The word “sh*#hole” does not appear in the Merriam-Webster Unabridged Dictionary. It’s profanity and slang, I suppose. Of course, racism does appear in the dictionary and, of the time of this writing, was the third most looked up word in the past 24 hours. (You can find “sh*#hole” in Urban Dictionary.)
In the wake of Trump’s comment, people the world over took to Facebook and Twitter to call him out by, among other things, noting their living in places such as “South Shi*#hole” or, to ask, as the writer Peter Godwin did, whether “Nambia is a shi*#hole.”
Anyone know if #Nambia is a #Shithole?
— Peter Godwin (@petergodwin) January 12, 2018
As the posts suggest, the Trump presidency demands vigilance against what Masha Gessen, writing in The New Yorker, calls “the ongoing degradation of the public sphere.”

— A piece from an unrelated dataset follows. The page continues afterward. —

{"member": "25 cation planes", "note": "It has doubts on a band edge that is pinned by carriers in the film (so its barrier there, field and screening length aren't the interface's own).", "r²SCAN+rVV10": -2.84, "PBEsol": -2.43, "LDA": -2.36, "RPBE": -2.55, "TASK": -3.25}], "agreement": {"margin": 0.3, "all methods": {"on_each_member's_sign": {"agree": 5, "disagree": 0}, "on_each_pair's_order": {"agree": 9, "disagree": 0, "too_close_to_tell": 1}}, "PBEsol against r²SCAN+rVV10": {"on_each_member's_sign": {"agree": 5, "disagree": 0}, "on_each_pair's_order": {"agree": 9, "disagree": 0, "too_close_to_tell": 1}, "mean_difference": 0.418, "mean_absolute_difference_as_percent_of_the_mean_size": 11.3, "mean_absolute_difference_in_changes_between_members_as_percent_of_their_mean_size": 7.0}, "LDA against r²SCAN+rVV10": {"on_each_member's_sign": {"agree": 5, "disagree": 0}, "on_each_pair's_order": {"agree": 9, "disagree": 0, "too_close_to_tell": 1}, "mean_difference": 0.462, "mean_absolute_difference_as_percent_of_the_mean_size": 12.4, "mean_absolute_difference_in_changes_between_members_as_percent_of_their_mean_size": 12.3}, "RPBE against r²SCAN+rVV10": {"on_each_member's_sign": {"agree": 5, "disagree": 0}, "on_each_pair's_order": {"agree": 9, "disagree": 0, "too_close_to_tell": 1}, "mean_difference": 0.3, "mean_absolute_difference_as_percent_of_the_mean_size": 8.1, "mean_absolute_difference_in_changes_between_members_as_percent_of_their_mean_size": 6.4}, "TASK against r²SCAN+rVV10": {"on_each_member's_sign": {"agree": 5, "disagree": 0}, "on_each_pair's_order": {"agree": 9, "disagree": 0, "too_close_to_tell": 1}, "mean_difference": -0.48, "mean_absolute_difference_as_percent_of_the_mean_size": 12.9, "mean_absolute_difference_in_changes_between_members_as_percent_of_their_mean_size": 10.7}}}]}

The news, Gessen notes, is not that the president “is a foul-mouthed racist – we knew that… the news is that he insists on dragging the rest of us down with him.” (David Leonhardt and Ian Prasad Philbrick of the Times have attempted to compile a definitive list of Trump’s racist comments, dating to his years in New York and continuing through his asserting that the nation’s first black president was not born in the U.S.).
We can choose not to be degraded – to show the self-respect that is beyond the president. As the spokeswoman for African Union Chairperson Moussa Faki, noted, “The United States of America is a big country and the United States of America goes beyond just one man or one statement.”